Be cautious with forward yield during earnings season. Analyst estimates shift, and a company that misses earnings expectations may cut its dividend, making the forward yield immediately irrelevant.

High-Yield Traps

A stock showing an unusually high yield -- say 10% or more when the market average is 4% -- is often a trap rather than an opportunity.

Why yields spike:

  • Falling share price. If a stock drops 40% while the dividend stays the same, the yield doubles. But the share price dropped for a reason, and the dividend may follow.
  • One-off special dividends. A company sells an asset and pays a special dividend. The trailing yield includes this non-recurring payment.
  • Unsustainable payout. The company is paying out more than it earns, propping up the dividend temporarily.

Before chasing high yield, check: Is the payout ratio sustainable? Has the share price fallen sharply (suggesting the market expects a dividend cut)? Is the yield inflated by a special dividend?

How Swing Traders Should Think About Dividends

For most swing trading, dividends are a minor consideration. Here is why.

Swing trades typically last a few days to a few weeks. The annualised yield on a stock held for two weeks is irrelevant to the trade thesis. You are trading the price movement, not the income stream.

When dividends do matter for swing traders:

  • Ex-dividend dates. Stock prices typically drop by the dividend amount on the ex-dividend date. If you are holding a position over an ex-date, factor this into your stop loss and target calculations. A $1.00 dividend on a stock at $30.00 means a 3.3% overnight drop that is not a signal -- it is a calendar event.
  • Dividend announcements. Larger or smaller than expected dividends can move prices. A surprise dividend cut on a bank stock can trigger a multi-day decline. A surprise increase can create momentum.
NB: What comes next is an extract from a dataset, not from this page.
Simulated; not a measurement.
{"formula": "K2LiAlP2", "space_group": "Ibam", "property": "point defect", "of": {"defect": "Li on K's site"}, "method": {"name": "r²SCAN supercell at one k-point, searched from several starting structures in PBEsol, corrected for its size, and set against HSE06's band edges", "program": "VASP 6.6.1, with our DFT code for the band edges and the permittivity, and pydefect 0.10.1 for the correction"}, "notes": ["Charges from +2 to −2 were calculated, in a supercell of 60 atoms whose images lie 12.1 Å apart. There, at one mean-value k-point, away from Γ, VASP relaxed 17 defect structures with PBEsol, and then, with r²SCAN, the best at each charge that the defect held. A relaxation stops, often at its first step in the second functional, once it is predicted to gain under 4 meV more in the first or 8 meV in the second, and that gain is counted. One that runs out of steps may have up to 50 meV left. The size correction (after Kumagai and Oba) uses a static permittivity of 8.3 to 11.1 by axis.", "The remaining notes are on the crystal's structure and ground state.", "The gap in r²SCAN is typically 20 to 30% too narrow, by our tests."], "caution": "Some of these results are doubtful; see the notes after them.", "structure": {"cell": {"a": 6.145, "b": 14.741, "c": 6.092}, "sites": [["K", "8j", 0.2265, 0.1741, 0], ["Li", "4a", 0, 0, 0.25], ["Al", "4b", 0.5, 0, 0.25], ["P", "8j", 0.2207, 0.4114, 0]], "relaxed_in": "r²SCAN", "starting_structure": "a calculated one from the Materials Project"}, "values": {"host_band_gap_eV": 2.64, "stable_charges": [0, -1], "transition_levels": [{"charges": "0/-1", "above_valence_band_eV": 2.5, "below_conduction_band_eV": 0.14}], "formation_energy_with_fermi_level_at_valence_band_top_eV": {"+2": 1.22, "0": 0.47, "-1": 2.98, "-2": 6.38}, "formation_energy_with_fermi_level_in_mid_gap_eV": 0.47, "growth_for_these_energies": {"favours_the_defect": "most", "chemical_potentials_from_elements_at_0_K_eV": {"Li": -0.4, "K": -0.19}, "in_equilibrium_with": ["solid Li₃AlP₂ from our own calculations"]}, "opposite_growth": {"chemical_potentials_from_elements_at_0_K_eV": {"Li": -0.92, "K": 0.0}, "in_equilibrium_with": ["solid K₃AlP₂ (structure by analogy)"], "adds_to_formation_energy_eV": 0.7}, "unpaired_electrons": {"0": 0, "-1": 1}}, "ground_state": {"method": "r²SCAN", "program": "our DFT code", "energy_above_hull_meV_per_atom": 0, "magnetic_order": "none"}, "notes_on_the_results": {"notes": ["Aligned by the mean electrostatic potential, HSE06's valence-band top lies 0.31 eV below r²SCAN's, and its conduction-band bottom 0.05 eV above r²SCAN's, whose gap is 2.28 eV with the supercell's settings. Unless it is said below, a deep level stays put while those edges move, so its depth changes by that edge's shift.", "No positive state was found to be stable in the gap (though the crossing (+2/0) lies only 0.38 eV inside the valence band).", "At a charge of 0, it has 5 P at 2.73 to 3.36 Å, 2 Al at 2.78 Å and 2 Li at 2.86 Å, where K had 2 Li at 3.29 Å, 6 P at 3.29 to 3.89 Å, 2 Al at 3.43 Å and 6 K at 3.79 to 4.13 Å (of which 6 K are now 4.08 to 4.37 Å away and 1 P is now 4.45 Å away), and lies 0.9 Å off the site. At a charge of −1, with one unpaired electron and 53% of the atoms' spin on one Li and three K, it has 4 P at 2.73 to 3.28 Å, 2 Al at 2.86 to 2.89 Å, 2 Li at 3.01 to 3.04 Å and 5 K at 3.75 to 4.32 Å, where K had 2 Li at 3.29 Å, 6 P at 3.29 to 3.89 Å, 2 Al at 3.43 Å and 6 K at 3.79 to 4.13 Å (of which 1 K is now 4.09 Å away and 2 P are now 3.60 to 4.40 Å away), and lies 0.7 Å off the site.", "At a charge of +2 it or the atoms near it can rearrange, but the best such structure that was found misses being stable by 0.75 eV where it comes nearest: it has 5 P at 2.69 to 3.46 Å, 2 Li at 2.73 to 2.77 Å, 2 Al at 2.86 to 3.51 Å and 3 K at 3.86 to 4.04 Å, where K had 2 Li at 3.29 Å, 6 P at 3.29 to 3.89 Å, 2 Al at 3.43 Å and 6 K at 3.79 to 4.13 Å (of which 3 K are now 4.00 to 4.42 Å away and 1 P is now 4.36 Å away), and lies 0.8 Å off the site, and 2 P atoms have moved 0.9 Å towards the defect's site, and two P have formed a bond of 2.38 Å.", "At a charge of −2, where it isn't stable, the last carriers may be the band's own, which only so small a cell holds near the defect. An electron that might trap itself beside it wasn't sought. Only the nearest neighbours are listed, so longer bonds may be left out. HSE06 often makes so wide a gap too narrow, by a few tenths of an eV or, in the widest, by over 2 eV, so levels may lie further from one edge or both than is given, and one just inside the true gap may be missed. The edges' error also passes into the formation energies of charged states, and of those with a shallow or localised carrier."], "on_the_method": {"known_error": "This sort of defect wasn't checked systematically, but donors' levels deeper than 0.1 eV were 0.4 eV from measured ones on average, and anion vacancies' 0.6 eV; formation energies were 0.5 eV off for Schottky and Frenkel pairs, nearly all in halides, and a like calculation of neutral oxygen vacancies was 0.8 eV off."}}, "run_times": {"this_property": ["Our DFT code, r²SCAN single point (12 atoms, 32 k-points): 4 s on 4 vCPUs (AMD EPYC).", "Our DFT code, HSE06 single point with band energies (12 atoms, 32 k-points, bands at 8 k-points): 2.7 min on 16 vCPUs (Intel Xeon).", "Our DFT code, r²SCAN single point with band energies (12 atoms, 64 k-points, bands at 4 k-points): 10 s on 4 vCPUs (Intel Xeon).", "Our DFT code, r²SCAN DFPT Γ-point phonons, permittivity and Born charges with their ground state (12 atoms, 64 k-points, further k-points of its own for the field's response): 33 s on 4 vCPUs (AMD EPYC).", "pydefect, finite-size charge corrections, 19 runs: 1 to 3 s each on 4 vCPUs (AMD EPYC), summing to 52 s.", "Its runs, timed or not, include those on the perfect crystal, and any on an element, but not those behind its hull of competing phases."]}}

When dividends matter a lot:

  • SMSF portfolios. Self-managed super funds, particularly in pension phase, benefit significantly from franking credits. If you manage an SMSF and hold some positions for longer periods alongside your swing trades, grossed-up yield becomes a real factor in stock selection.
  • Longer-hold swing trades. Some swing traders hold positions for one to three months. At that duration, capturing a dividend is a bonus, and the franking credit adds genuine value.

For short-duration swing trades measured in days, focus on the price action. For longer holds in tax-advantaged accounts, calculate the grossed-up yield and factor it into your analysis.